This is the sort of ideological commitment and discipline we see in groups like the old Communist Party in the West, and bears little relation to what Americans think of as conventional political activity. There is certainly nothing about the picture painted by Trager we would call liberal, in the classic sense of that word.

The Brotherhood’s top-down discipline isn’t perfect. In certain instances since the revolution, younger members have been able to influence the group’s direction. But Trager shows why a significant breakaway by supposedly more moderate younger members is highly unlikely.

The Muslim Brotherhood is planning to contest nearly half the seats in the upcoming parliamentary election (through the nominally distinct Freedom and Justice Party), and Trager thinks the Brotherhood is likely to win the “vast majority” of these seats. The Brotherhood has also moved aggressively to ally with–actually, coopt–a select group of secular parties, leaving the Brotherhood likely to emerge as the most powerful force in the new assembly.

Trager also shows that what the Muslim Brotherhood means when they call their goals “moderate” bears little relationship to what Americans mean by that word. The Brotherhood claims that being moderate signifies renouncing violence, denouncing terrorism, and refusing to work with jihadists. Yet Trager’s interviews reveal almost universal exceptions to these rules in the minds of Brotherhood members for Israelis, Americans, and Brits, whose countries are considered “gangs that kill children and women and men and destroy houses and fields,” and are thus appropriate targets for violence.

Trager wants the United States to help Egypt’s liberal parties reach the rural masses, in hopes of blunting what he sees as the Brotherhood’s otherwise unstoppable appeal to the religious hinterlands. That seems a wan hope. Even Trager admits that Egypt’s secular political parties are either “too new to be known or too discredited by their cooperation with the previous regime.” He adds: “Concentrated within the small percentage of Internet-using, politically literate Egyptians, their numbers are surprisingly small.”

Realistically, the only force in Egypt capable of keeping the Muslim Brotherhood and the broader Islamist movement in check is the military. Egypt’s military is now engaged in a complicated dance of cooperation and competition with the Brotherhood, outlined capably in another new Foreign Affairs article, “Commanding Democracy in Egypt,” by Jeff Martini and Julie Taylor.

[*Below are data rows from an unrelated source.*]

Relaxed structures from a DFT study of interstitial N at the coincidence interface of NiAl(110) with two sheets of graphene

They can include metastable forms and reference structures, such as a clean host or a free molecule. Learned potentials proposed many of the starting structures, and made any amorphous part.

A periodic cell (Al54C80NNi54), relaxed in r2SCAN+rVV10 with the first 58 atoms held:
189
Lattice="8.5725 0 0 0 12.1234 0 -4.1205 0 20.717" pbc="T T T"
C -2.242 1.199 15.523
C -0.816 1.199 15.523
C 2.044 1.199 15.521
C 3.47 1.199 15.521
C -2.959 2.412 15.52
C -0.099 2.412 15.523
C 1.327 2.412 15.523
C 4.187 2.412 15.52
C -2.242 3.624 15.518
C -0.817 3.624 15.521
C 2.045 3.624 15.52
C 3.47 3.624 15.517
C -2.959 4.836 15.518
C -0.098 4.836 15.52
C 1.327 4.836 15.518
C 4.188 4.836 15.517
C -2.242 6.049 15.521
C -0.816 6.049 15.519
C 2.044 6.049 15.517
C 3.47 6.049 15.518
C -2.959 7.262 15.518
C -0.098 7.261 15.52
C 1.327 7.261 15.518
C 4.188 7.262 15.517
C -2.242 8.473 15.518
C -0.817 8.473 15.521
C 2.045 8.473 15.52
C 3.47 8.473 15.517
C -2.959 9.685 15.52
C -0.099 9.686 15.523
C 1.327 9.686 15.523
C 4.187 9.686 15.52
C -2.242 10.898 15.523
C -0.816 10.898 15.523
C 2.044 10.899 15.521
C 3.47 10.899 15.521
C -2.96 12.11 15.522
C -0.098 12.11 15.523
C 1.327 12.11 15.521
C 4.188 12.11 15.52
Al -2.02 2.006 19.077
Al 0.838 2.009 19.075
Al 3.696 2.007 19.075
Al -2.019 6.049 19.073
Al 0.839 6.049 19.079
Al 3.695 6.049 19.073
Al -2.02 10.091 19.077
Al 0.838 10.088 19.075
Al 3.696 10.09 19.075
Ni -3.449 4.03 19.255
Ni -0.593 4.028 19.253
Ni 2.267 4.027 19.254
Ni -3.449 8.068 19.255
Ni -0.593 8.07 19.253
Ni 2.267 8.07 19.254
Ni -3.45 12.11 19.255
Ni -0.588 12.11 19.254
Ni 2.263 12.11 19.255
Al 2.103 4.027 0.45
Al 4.958 4.03 0.448
Al 2.103 12.111 0.45
Al 7.813 12.111 0.45
Ni 0.672 2.007 0.473
Ni 3.534 2.007 0.476
Ni 6.383 2.007 0.476
Al 7.814 4.027 0.45
Ni 0.672 6.044 0.473
Ni 3.527 6.05 0.474
Ni 6.389 6.051 0.474
Al 2.097 8.069 0.454
Al 4.958 8.069 0.452
Al 7.819 8.069 0.454
Ni 0.672 10.094 0.474
Ni 3.528 10.087 0.475
Ni 6.389 10.087 0.474
Al 4.958 12.108 0.45
Al 2.115 2.007 2.482
Al 4.959 2.007 2.492
Al 7.803 2.007 2.482
Ni 0.672 4.021 2.46
Ni 3.537 4.028 2.466
Ni 6.38 4.028 2.466
Al 2.098 6.047 2.484
Al 7.82 6.047 2.484
Al 4.959 6.052 2.479
Ni 0.672 8.069 2.482
Ni 3.524 8.069 2.474
Ni 6.393 8.069 2.474
Al 2.098 10.09 2.484
Al 4.959 10.086 2.48
Al 7.819 10.09 2.484
Ni 0.672 12.116 2.46
Ni 3.537 12.109 2.467
Ni 6.38 12.109 2.467
Ni 0.673 2.007 4.463
Ni 3.555 2.007 4.544
Ni 6.363 2.007 4.544
Al -0.765 4.031 4.488
Al 2.11 4.031 4.488
Al 4.959 4.03 4.514
Ni 0.673 6.051 4.518
Ni 3.535 6.054 4.5
Ni 6.383 6.055 4.5
Al -0.756 8.069 4.511
Al 2.101 8.068 4.511
Al 4.959 8.069 4.495
Ni 0.673 10.086 4.519
Ni 3.535 10.083 4.501
Ni 6.383 10.083 4.501
Al -0.764 12.106 4.488
Al 2.11 12.107 4.488
Al 4.959 12.107 4.515
Al -0.718 2.006 6.462
Al 2.065 2.007 6.463
Ni 3.534 4.023 6.53
Ni 6.386 4.022 6.531
Ni 0.672 4.054 6.469
Al 4.959 6.04 6.514
Al -0.767 6.059 6.527
Al 2.112 6.058 6.528
Ni 0.673 8.069 6.535
Ni 3.551 8.068 6.527
Ni 6.367 8.069 6.527
Al -0.766 10.079 6.528
Al 2.112 10.079 6.528
Al 4.959 10.098 6.515
Ni 0.674 12.083 6.47
Ni 3.532 12.115 6.531
Ni 6.386 12.113 6.529
Al 4.959 2.007 6.634
Ni 0.674 2.006 8.412
Ni 3.569 6.013 8.45
Ni 6.352 6.012 8.447
Ni 0.671 6.103 8.437
Ni 0.675 10.035 8.438
Ni 6.353 10.122 8.449
Ni 3.166 2.007 8.506
Ni 6.753 2.01 8.505
Ni 3.565 10.125 8.45
Al 4.962 0.059 8.642
Al 4.958 3.953 8.646
Al -0.686 4.1 8.623
Al 2.034 4.101 8.618
Al -0.796 8.069 8.631
Al 2.142 8.067 8.627
Al -0.688 12.037 8.619
Al 2.032 12.038 8.626
Al 4.959 8.069 8.66
N 4.96 2.005 8.912
C -0.774 1.19 12.17
C 0.65 1.19 12.17
C 3.512 1.19 12.165
C 4.936 1.19 12.166
C -1.493 2.402 12.166
C 1.369 2.402 12.166
C 2.793 2.402 12.161
C 5.656 2.402 12.164
C -0.774 3.615 12.167
C 0.651 3.614 12.167
C 3.512 3.614 12.16
C 4.937 3.615 12.159
C -1.492 4.828 12.173
C 1.369 4.827 12.17
C 2.794 4.827 12.166
C 5.656 4.828 12.17
C -0.773 6.04 12.181
C 0.65 6.04 12.176
C 3.513 6.039 12.174
C 4.936 6.04 12.179
C -1.493 7.251 12.184
C 1.369 7.252 12.181
C 2.794 7.252 12.18
C 5.655 7.251 12.184
C -0.774 8.464 12.184
C 0.651 8.464 12.185
C 3.512 8.464 12.186
C 4.937 8.464 12.185
C -1.493 9.677 12.186
C 1.369 9.677 12.185
C 2.793 9.676 12.185
C 5.656 9.677 12.187
C -0.774 10.888 12.183
C 0.65 10.888 12.181
C 3.512 10.888 12.181
C 4.936 10.888 12.182
C -1.492 12.101 12.174
C 1.369 12.101 12.173
C 2.794 12.101 12.171
C 5.655 12.101 12.172

A periodic cell (Al54C80NNi54), relaxed in r2SCAN+rVV10 with the first 58 atoms held:
189
Lattice="8.5725 0 0 0 12.1234 0 -4.1205 0 20.717" pbc="T T T"
C -2.242 1.199 15.523
C -0.816 1.199 15.523
C 2.044 1.199 15.521
C 3.47 1.199 15.521
C -2.959 2.412 15.52
C -0.099 2.412 15.523
C 1.327 2.412 15.523
C 4.187 2.412 15.52
C -2.242 3.624 15.518
C -0.817 3.624 15.521
C 2.045 3.624 15.52
C 3.47 3.624 15.517
C -2.959 4.836 15.518
C -0.098 4.836 15.52
C 1.327 4.836 15.518
C 4.188 4.836 15.517
C -2.242 6.049 15.521
C -0.816 6.049 15.519
C 2.044 6.049 15.517
C 3.47 6.049 15.518
C -2.959 7.262 15.518
C -0.098 7.261 15.52
C 1.327 7.261 15.518
C 4.188 7.262 15.517
C -2.242 8.473 15.518
C -0.817 8.473 15.521
C 2.045 8.473 15.52
C 3.47 8.473 15.517
C -2.959 9.685 15.52
C -0.099 9.686 15.523
C 1.327 9.686 15.523
C 4.187 9.686 15.52
C -2.242 10.898 15.523
C -0.816 10.898 15.523
C 2.044 10.899 15.521
C 3.47 10.899 15.521
C -2.96 12.11 15.522
C -0.098 12.11 15.523
C 1.327 12.11 15.521
C 4.188 12.11 15.52
Al -2.02 2.006 19.077
Al 0.838 2.009 19.075
Al 3.696 2.007 19.075
Al -2.019 6.049 19.073
Al 0.839 6.049 19.079
Al 3.695 6.049 19.073
Al -2.02 10.091 19.077
Al 0.838 10.088 19.075
Al 3.696 10.09 19.075
Ni -3.449 4.03 19.255
Ni -0.593 4.028 19.253
Ni 2.267 4.027 19.254
Ni -3.449 8.068 19.255
Ni -0.593 8.07 19.253
Ni 2.267 8.07 19.254
Ni -3.45 12.11 19.255
Ni -0.588 12.11 19.254
Ni 2.263 12.11 19.255
Al 4.959 4.029 0.45
Al 7.815 4.026 0.449
Al 4.959 8.068 0.449
Al 7.815 8.071 0.449
Ni 0.673 2.005 0.474
Ni 3.529 2.012 0.474
Ni 6.385 2.006 0.474
Al 2.098 4.029 0.45
Ni 0.668 6.049 0.476
Ni 3.528 6.049 0.473
Ni 6.391 6.049 0.476
Al 2.098 8.068 0.45
Ni 0.673 10.092 0.474
Ni 3.529 10.085 0.474
Ni 6.384 10.091 0.474
Al 2.104 12.11 0.454
Al 4.954 12.11 0.456
Al 7.814 12.11 0.453
Al 2.103 2.009 2.484
Al 4.954 2.009 2.484
Al 7.814 2.004 2.48
Ni 0.664 4.027 2.467
Ni 3.528 4.034 2.461
Ni 6.393 4.028 2.466
Al 2.086 6.048 2.482
Al 4.971 6.049 2.482
Al 7.815 6.049 2.492
Ni 0.664 8.07 2.467
Ni 3.528 8.063 2.461
Ni 6.393 8.07 2.466
Al 2.103 10.089 2.484
Al 4.954 10.089 2.484
Al 7.815 10.093 2.48
Ni 0.677 12.11 2.474
Ni 3.528 12.11 2.482
Ni 6.38 12.11 2.475
Ni 0.666 2.001 4.501
Ni 3.529 2.005 4.519
Ni 6.39 2.001 4.502
Al -0.759 4.025 4.515
Al 2.091 4.025 4.489
Al 4.966 4.025 4.488
Ni 0.646 6.048 4.543
Ni 3.528 6.049 4.463
Ni 6.41 6.049 4.543
Al -0.758 8.072 4.515
Al 2.09 8.072 4.489
Al 4.966 8.072 4.488
Ni 0.666 10.096 4.501
Ni 3.528 10.092 4.519
Ni 6.39 10.096 4.501
Al -0.758 12.11 4.495
Al 2.1 12.111 4.511
Al 4.956 12.11 4.511
Al -0.758 2.016 6.515
Al 2.088 1.997 6.528
Al 4.967 1.997 6.529
Ni 0.666 4.032 6.531
Ni 3.529 4.001 6.47
Ni 6.388 4.033 6.532
Al 2.136 6.048 6.463
Al 4.918 6.049 6.461
Ni 0.667 8.064 6.532
Ni 3.528 8.096 6.47
Ni 6.388 8.065 6.531
Al -0.758 10.082 6.515
Al 2.088 10.1 6.528
Al 4.967 10.1 6.529
Ni 0.651 12.111 6.528
Ni 3.527 12.11 6.536
Ni 6.406 12.11 6.528
Al -0.759 6.049 6.633
Ni 0.636 2.042 8.45
Ni 3.526 1.951 8.438
Ni 6.422 2.045 8.45
Ni 3.528 6.049 8.413
Ni 0.635 10.055 8.45
Ni 3.526 10.146 8.438
Ni 6.421 10.053 8.45
Ni 1.032 6.05 8.505
Ni 6.019 6.047 8.503
Al 2.167 3.957 8.617
Al 4.886 3.954 8.625
Al -0.758 4.102 8.646
Al -0.761 7.995 8.646
Al 2.169 8.14 8.619
Al 4.888 8.142 8.623
Al 2.058 12.11 8.633
Al 4.998 12.111 8.63
Al -0.76 12.11 8.657
N -0.761 6.049 8.921
C -1.487 0.007 12.187
C 1.374 0.007 12.183
C 2.799 0.007 12.182
C 5.661 0.007 12.187
C -0.768 1.22 12.187
C 0.656 1.22 12.183
C 3.518 1.22 12.182
C 4.942 1.219 12.185
C -1.488 2.431 12.181
C 1.375 2.431 12.18
C 2.799 2.431 12.181
C 5.661 2.431 12.181
C -0.769 3.643 12.173
C 0.657 3.644 12.174
C 3.518 3.644 12.176
C 4.942 3.643 12.174
C -1.487 4.857 12.171
C 1.375 4.856 12.172
C 2.8 4.856 12.172
C 5.661 4.857 12.17
C -0.768 6.068 12.174
C 0.656 6.068 12.172
C 3.519 6.068 12.171
C 4.942 6.068 12.17
C -1.487 7.28 12.171
C 1.375 7.281 12.172
C 2.8 7.281 12.172
C 5.661 7.28 12.171
C -0.769 8.494 12.174
C 0.657 8.493 12.175
C 3.518 8.493 12.177
C 4.943 8.494 12.174
C -1.488 9.706 12.182
C 1.375 9.706 12.181
C 2.799 9.706 12.181
C 5.661 9.706 12.182
C -0.768 10.918 12.187
C 0.656 10.917 12.184
C 3.518 10.918 12.183
C 4.942 10.918 12.185

A periodic cell (Al54C80NNi54), relaxed in r2SCAN+rVV10 with the first 58 atoms held:

Relaxed structures from a DFT study of vanadium on Pt's site in free-standing monolayer 1T-PtSe2

They can include metastable forms and reference structures, such as a clean host or a free molecule. Learned potentials proposed many of the starting structures, and made any amorphous part.

A slab (Pt24Se50V, charge +2, net moment 1 μB), relaxed in r2SCAN+rVV10:
75
Lattice="18.4222 0 0 -9.2111 15.9541 0 0 0 19" pbc="T T F"
Se 9.267 13.732 7.93
Se 1.783 0.976 8.126
Se -0.02 4.241 8.132
Se 3.66 4.239 8.144
Se 9.209 7.447 8.149
Se 5.455 1.019 8.191
Se 9.214 1.041 8.185
Se 12.961 1.048 8.22
Se 7.356 4.234 8.162
Se 11.072 4.241 8.173
Se 14.762 4.255 8.194
Se 1.832 7.446 8.171
Se -1.843 7.459 8.172
Se 5.511 7.461 8.177
Se 12.9 7.462 8.174
Se -3.673 10.648 8.193
Se 0.008 10.639 8.198
Se 3.692 10.654 8.188
Se 7.376 10.671 8.159
Se 11.061 10.682 8.173
Se -5.517 13.816 8.169
Se -1.845 13.808 8.199
Se 1.867 13.821 8.205
Se 5.562 13.861 8.189
Se 16.729 0.954 8.305
Pt 1.81 3.133 9.431
Pt 11.077 0.003 9.517
Pt -1.823 3.16 9.499
Pt 5.503 3.171 9.476
Pt 9.212 3.182 9.492
Pt 12.917 3.194 9.518
Pt -3.689 6.392 9.499
Pt -0.011 6.366 9.48
Pt 3.673 6.364 9.482
Pt 7.363 6.375 9.478
Pt 11.052 6.379 9.484
Pt -5.534 9.589 9.5
Pt -1.837 9.573 9.515
Pt 1.852 9.568 9.507
Pt 5.545 9.593 9.499
Pt 9.216 9.576 9.473
Pt -7.389 12.802 9.5
Pt -3.687 12.762 9.527
Pt 0.012 12.766 9.521
Pt 3.716 12.776 9.524
Pt 7.43 12.8 9.479
V -8.939 15.484 9.501
Pt -5.586 15.922 9.52
Pt -1.866 15.951 9.5
Pt 14.806 0 9.568
Se 0.022 1.945 10.695
Se 3.639 2.116 10.811
Se 7.352 2.131 10.811
Se 11.06 2.138 10.827
Se -1.852 5.298 10.804
Se 1.825 5.255 10.778
Se 5.522 5.295 10.794
Se 9.207 5.314 10.801
Se 12.887 5.327 10.826
Se -3.698 8.514 10.825
Se 0.006 8.487 10.826
Se 3.706 8.496 10.814
Se 7.39 8.504 10.801
Se 11.04 8.506 10.807
Se -5.566 11.718 10.828
Se -1.84 11.703 10.85
Se 1.869 11.702 10.837
Se 5.604 11.741 10.809
Se 9.219 11.688 10.831
Se -3.715 14.904 10.841
Se -0.003 14.913 10.822
Se 14.761 2.14 10.866
Se 3.712 14.905 10.856
Se 7.475 14.9 10.874
Se -7.312 14.797 11.07

A slab (Pt24Se50V, net moment 1 μB), relaxed in r2SCAN+rVV10:
75
Lattice="18.4222 0 0 -9.2111 15.9541 0 0 0 19" pbc="T T F"
Se 16.482 1.12 7.982
Se 12.926 1.046 8.256
Se 1.772 1.083 8.273
Se 5.51 1.063 8.279
Se 9.218 1.054 8.283
Se 3.669 4.245 8.282
Se 7.368 4.249 8.278
Se 11.062 4.249 8.268
Se 14.769 4.237 8.255
Se 0.022 4.251 8.262
Se -1.84 7.443 8.271
Se 1.833 7.448 8.283
Se 5.527 7.445 8.271
Se 9.216 7.449 8.278
Se 12.908 7.444 8.282
Se -3.698 10.644 8.271
Se -0.008 10.641 8.276
Se 3.678 10.644 8.284
Se 7.369 10.655 8.282
Se 11.046 10.651 8.278
Se -1.855 13.835 8.272
Se 1.845 13.827 8.272
Se 5.541 13.81 8.263
Se -5.566 13.85 8.266
Se 9.159 13.878 8.274
V 18.074 0.201 9.519
Pt 3.619 0.017 9.584
Pt 7.354 0.003 9.6
Pt 11.079 -0.001 9.594
Pt -1.808 3.137 9.556
Pt 1.83 3.189 9.622
Pt 5.517 3.189 9.602
Pt 9.215 3.187 9.597
Pt 12.914 3.18 9.577
Pt -3.671 6.36 9.593
Pt -0.001 6.374 9.6
Pt 3.681 6.381 9.597
Pt 7.37 6.381 9.597
Pt 11.059 6.38 9.597
Pt -1.852 9.576 9.593
Pt 1.836 9.576 9.602
Pt 5.526 9.576 9.597
Pt 9.208 9.582 9.601
Pt 12.886 9.584 9.599
Pt -3.713 12.78 9.584
Pt -0.008 12.77 9.594
Pt 3.691 12.768 9.601
Pt 7.364 12.775 9.622
Pt 11.006 12.811 9.584
Pt 5.59 15.952 9.557
Se -7.504 14.968 10.847
Se 3.671 2.125 10.926
Se 7.366 2.131 10.921
Se 11.075 2.13 10.911
Se 14.765 2.112 10.895
Se -1.829 5.248 10.893
Se 1.846 5.328 10.936
Se 5.524 5.321 10.92
Se 9.214 5.317 10.917
Se 12.904 5.299 10.91
Se -3.687 8.497 10.915
Se -0.011 8.506 10.922
Se 3.683 8.51 10.921
Se 7.365 8.51 10.92
Se 11.049 8.51 10.92
Se -5.559 11.726 10.905
Se -1.862 11.711 10.909
Se 1.839 11.711 10.922
Se 5.52 11.692 10.936
Se 9.206 11.713 10.926
Se -3.724 14.906 10.906
Se 0.009 14.899 10.916
Se 3.751 14.914 10.894
Se 0.011 2.16 11.018
Se 7.346 14.865 11.018

A slab (Pt24Se50V, net moment 3 μB), relaxed in r2SCAN+rVV10:
75
Lattice="18.4222 0 0 -9.2111 15.9541 0 0 0 19" pbc="T T F"
Se 1.835 1.116 8.134
Se 16.566 1.091 8.069
Se 9.172 13.756 8.119
Se 12.932 1.044 8.177
Se 5.487 1.059 8.205
Se 9.212 1.053 8.192
Se 7.377 4.242 8.187
Se 11.07 4.242 8.186
Se 14.759 4.248 8.17
Se 0.023 4.264 8.174
Se 3.693 4.262 8.182
Se 5.533 7.438 8.179
Se 9.222 7.437 8.183
Se -1.84 7.45 8.184
Se 1.842 7.451 8.19
Se 12.9 7.45 8.186
Se -0.01 10.642 8.185
Se 3.679 10.631 8.187
Se 7.361 10.614 8.173
Se -3.702 10.654 8.191
Se 11.043 10.658 8.195
Se -1.867 13.833 8.189
Se 1.842 13.824 8.18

These two articles from the latest issue of Foreign Affairs can be combined with Amr Bargisi’s piece in The Weekly Standard on the rise of an Islamist candidate for Egypt’s president to create a disturbing trilogy. True, Bargisi expresses the hope that stewardship of Egypt’s rapidly deteriorating economic situation may discredit Islamism. Even so, the weakness of Egypt’s secular parties, as well as their seldom reported but very real deficit of authentic liberalism, leaves little hope that a continued Egyptian economic meltdown will somehow produce the liberal renaissance the revolution itself could not.

The more likely scenario is a continuing battle between Egypt’s Islamists and the military, with the West the loser.